Saturday, February 18, 2017

The Tale of Delta Flight 15 on 9/11

Read the beautiful tale of how the residents of a small town in wonderful Newfoundland hosted 10,500 stranded airline passengers after the 9/11 flight ban. It's even true! Please continue only after you've read it (and you really do want to read it).

NYC was pretty great on 9/12, too (every 9/11 has its 9/12). It's in times like these that humans shake off their hypnosis momentarily and remember themselves. Life comes to life. I live for broken moments - personal and societal (as I child I loved playing with calculators whose batteries were almost depleted), and don't understand why most of us fear them so. Breakages, bottoming-outs and reboots are blissful; we all know this deep down.

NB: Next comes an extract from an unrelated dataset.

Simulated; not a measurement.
{"formula": "Cd4As2Br3", "space_group": "Pa-3", "property": "relaxed structure and ground state", "method": {"name": "vdW-DF3-opt2", "program": "VASP 6.6.1", "in_general": "The crystal is relaxed with density functional theory in VASP, a plane-wave PAW code, using vdW-DF3-opt2, a nonlocal van der Waals functional, with spin. DFT starts from a learned potential's guess (PET-MAD or PET-OMat) where that lies near the starting structure, and from the starting structure too where the guess goes far. A few collinear magnetic orders are tried wherever a moment survives, and the relaxation keeps the starting symmetry unless such an order lowers it. All this is at 0 K, for perfectly ordered crystals, without zero-point energy, spin–orbit coupling or a Hubbard U. VASP gives the energies, forces and stresses, and our own optimiser moves the atoms and the cell, with the stress corrected for the finite cutoff."}, "structure": {"cell": {"a": 12.685}, "sites": [["Cd", "8c", 0.2197, 0.2197, 0.2197], ["Cd", "24d", 0.0134, 0.7485, 0.475], ["As", "8c", 0.1021, 0.1021, 0.1021], ["As", "8c", 0.4451, 0.4451, 0.4451], ["Br", "24d", 0.0668, 0.7384, 0.6895]], "relaxed_in": "vdW-DF3-opt2", "starting_structure": "a measured one from the Crystallography Open Database", "before_relaxation": {"space_group": "Pa-3", "cell": {"a": 12.625}, "sites": [["Cd", "8c", 0.2197, 0.2197, 0.2197], ["Cd", "24d", 0.0124, 0.7491, 0.4737], ["As", "8c", 0.1024, 0.1024, 0.1024], ["As", "8c", 0.4452, 0.4452, 0.4452], ["Br", "24d", 0.0683, 0.738, 0.6875]]}}, "values": {"volume_Å3_per_atom": 28.35, "density_g_per_cm3": 5.46, "formation_energy_eV_per_atom": -0.482, "band_gap_eV": 0.93, "least_direct_gap_eV": 0.93, "magnetic_order": "none"}, "measured": ["Measured at 150 K: a = 12.625 Å (Kars et al., Acta Crystallographica E, 2014; COD 2239407). The relaxed volume is 1.4% larger. In the measured cell, the relaxed fractional coordinates put every atom within 0.04 Å of its measured place."], "notes_on_the_results": {"notes": ["Relaxed Cd₄As₂Br₃: space group Pa-3, 72 atoms in the primitive cell, 28.35 Å³ per atom, 5.46 g/cm³", "Neighbours: Cd1 has 1 As at 2.58 Å and 3 Br at 2.79 Å [CdAsBr₃, with angles of 88 and 126°]. Cd2 has 2 As at 2.56 and 2.58 Å and 2 Br at 2.81 and 3.00 Å [CdAs₂Br₂, with angles of 86 to 140°]. As1 has 4 Cd (3 at 2.56 and 1 at 2.58 Å). As2 has 1 As at 2.41 Å and 3 Cd at 2.58 Å. Br has 3 Cd (1 at 2.79, 1 at 2.81 and 1 at 3.00 Å). The shortest Cd–Cd distance is 3.87 Å.", "Formation energy: −0.482 eV per atom, from hcp Cd (space group P6_3/mmc), grey As (space group R-3m) and solid Br₂ (space group Cmce).", "Magnetism: no moments survive from a start with parallel spins.", "Band gap (vdW-DF3-opt2): 0.93 eV, direct, at Γ."]}, "run_times": {"this_calculation": ["The learned potential PET-MAD, first guess at the structure, which DFT may not use (72 atoms): 17 s on 4 vCPUs (AMD EPYC).", "VASP, vdW-DF3-opt2 single point, 3 runs (72 atoms): from 13 min (4 k-points, spin-polarised, light settings) to 29 min (16 k-points) on 32 vCPUs (AMD EPYC), summing to 65 min.", "The learned potential PET-OMat, finite-difference Hessian to precondition DFT's relaxation (72 atoms): 12 s on 4 vCPUs (AMD EPYC).", "VASP, vdW-DF3-opt2 relaxation (72 atoms, 2×2×2 k-mesh, 3 steps): 57 min on 32 vCPUs (AMD EPYC).", "VASP, vdW-DF3-opt2 single point with band energies (72 atoms, 3×3×3 k-mesh, bands at 20 k-points): 77 min on 32 vCPUs (AMD EPYC).", "Together these used 106 vCPU-hours."]}}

(The phrase "I give up" - pretty much the most anti-American statement one can utter - is an unsung talisman, if invoked with absolute resolution. Try it someday.).

Try to bear in mind that many of the tens of millions of Americans geared up to "shake up the system" via Mr. Trump subconsciously yearn for this. They hanker for life to come to life, and I can't say I don't sympathize at some level, despite my abject frozen horror. As I once wrote:
The...resistance to surprise is what gave rise to the Hindu goddess Kali being known as the goddess of destruction (remember those depraved cultists in "Indiana Jones and the Temple of Doom"?). She gets a bad rap. What she actually is is the goddess of creativity. But to those who tenaciously cling to status quo, her bottomless thirst for change and the immense energy she wields in empowering the world's ceaseless churning represent all that is destructive, dangerous, and deathly. She's the very root of all our fears because, being infinitely surprising, over time she breaks absolutely everything.

Never forget Mr. Rogers' story about his mother:
When I was a boy and I would see scary things in the news, my mother would say to me, "Look for the helpers. You will always find people who are helping.' To this day, especially in times of 'disaster,' I remember my mother's words, and I am always comforted by realizing that there are still so many helpers - so many caring people in this world.